Methodological Adaptations for Reliable Measurement of Radium and Radon Isotopes in Hydrothermal Fluids of Extreme Chemical Diversity in Yellowstone National Park, Wyoming, USA

Abstract:

To quantitatively model fluid residence times, water-rock-gas interactions, and fluid flow rates in the Yellowstone (YS) hydrothermal system we are measuring short-lived isotopes of Ra (228Ra, 226Ra, 224Ra, 223Ra) and Rn (222Rn, and 220Rn) in hydrothermal fluids and gases. While these isotopes have been used successfully in investigations of water residence times, mixing, and groundwater discharge in oceanic, coastal and estuarine environments, the well-established techniques for measuring Ra and Rn isotopes were developed for seawater and dilute groundwaters which have near neutral pH, moderate temperatures, and a limited range of chemical composition. Unfortunately, these techniques, as originally developed are not suitable for the extreme range of compositions found in YS waters, which have pH ranging from <1 – 10, Eh -.208 to .700 V, water temperatures from ambient to 93 degree C, and high dissolved CO₂ concentrations.

Here we report on our refinements of these Ra and Rn methods for the extreme conditions found in YS. Our methodologies are now enabling us to quantitatively isolate Ra from fluids that cover a large range of chemical compositions and conduct in-situ Rn isotope measurements that accommodate variable temperatures and high CO₂ (Lane-Smith and Sims, 2013, Acta Geophys. 61).
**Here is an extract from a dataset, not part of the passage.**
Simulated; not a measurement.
{"formula": "MgFeRh2", "space_group": "P4/mmm", "property": "plasma frequency and Fermi velocity", "method": {"name": "r²SCAN", "program": "The DFT code and BoltzTraP2 26.3.1", "known_error": "In our tests on 28 metals, its plasma frequencies missed the measured ones by 13% in the median and were mostly too high, most of all in the magnets Fe and FeSn, at 1.7 and 2.6 times the measured."}, "notes": ["BoltzTraP2 interpolated the bands from 792 irreducible k-points. The sums over the Fermi surface are at 300 K, without spin–orbit coupling. The plasma frequency is Drude's, unscreened. All electrons are taken to have one mean free path λ, which isn't calculated. Correlations that make electrons heavier are left out.", "These are the figures of the magnetic order that is given, and can change much with that order.", "The remaining notes are on the crystal's structure and ground state.", "r²SCAN puts the magnetic metals Cr, Fe and Co too low in energy beside many of their compounds, so one that has been made can seem unstable, most of all where that element is among its competing phases.", "r²SCAN can give a metal moments that are too large, or that the real one lacks, and can choose the wrong order."], "values": {"plasma_frequency_eV": 5.02, "rms_fermi_velocity_1e5_m_per_s": 6.31, "resistivity_times_mean_free_path_1e-16_ohm_m2": 14.3, "lowest_plasma_frequency_eV": 4.69, "highest_plasma_frequency_eV": 5.62, "resistivity_times_mean_free_path_along_best_axis_1e-16_ohm_m2": 11.3, "resistivity_times_mean_free_path_along_worst_axis_1e-16_ohm_m2": 16.5, "spin_polarisation_of_current_percent": 36}, "structure": {"cell": {"a": 4.288, "c": 3.02}, "sites": [["Mg", "1a", 0, 0, 0], ["Fe", "1c", 0.5, 0.5, 0], ["Rh", "2e", 0, 0.5, 0.5]], "relaxed_in": "r²SCAN", "starting_structure": "a calculated one from the Open Quantum Materials Database"}, "ground_state": {"method": "r²SCAN", "program": "dft", "energy_above_hull_meV_per_atom": 33, "magnetic_order": "ferromagnetic"}, "notes_on_the_results": {"notes": ["The plasma frequency is 4.69 eV in the ab plane and 5.62 along c, with a root mean square of 5.02.", "The resistivity times λ is 16.5 × 10⁻¹⁶ Ω m² in the ab plane and 11.3 along c, with a harmonic mean of 14.3.", "The mean plasma frequency is 4.14 eV for the majority spin and 2.84 eV for the minority spin, which add in squares. In these sums the two spins have 0.20 and 0.14 states per eV and atom, with root-mean-square velocities of 6.75 and 5.60 × 10⁵ m/s. With one relaxation time, the current's spin polarisation is 36%, in favour of the majority spin.", "The remaining notes are on the crystal's structure and ground state.", "The crystal lies 33 meV per atom above another structure of this formula, one from OQMD in space group P4/mmm too but with its atoms arranged differently."]}, "run_times": {"this_property": ["r²SCAN single point with band energies (4 atoms, 3,630 k-points, bands at 135 k-points, spin-polarised): 31 s on 4 vCPUs (AMD EPYC).", "r²SCAN single point with band energies, 4 runs (4 atoms, 3,630 k-points, spin-polarised): from 8 s (bands at 336 k-points) to 13 s (bands at 792 k-points) on 16 vCPUs, summing to 44 s.", "BoltzTraP2, band interpolation and Boltzmann transport, 3 runs (4 atoms): from 19 s (10 bands, 135 irreducible k-points) to 25 s (13 bands, 792 irreducible k-points) on 4 vCPUs (Intel Xeon), summing to 66 s.", "Together these used 18 vCPU-minutes."]}}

These Ra and Rn measurements are now allowing us to apply simple models to quantify hot spring water residence times and aquifer to surface travel times. (224Ra/223Ra) calculations provide estimates of water-rock reaction zone to discharge zone of 4 to 14 days for Yellowstone hot springs and (224Ra/228Ra) shallow aquifer to surface travel times from 2 to 7 days. Further development of more sophisticated models that take into account water-rock-gas reactions and water mixing (shallow groundwater, surface run-off, etc.) will allow us to estimate the timescales of these processes more accurately and thus provide a heretofore-unknown time component to the YS hydrothermal system.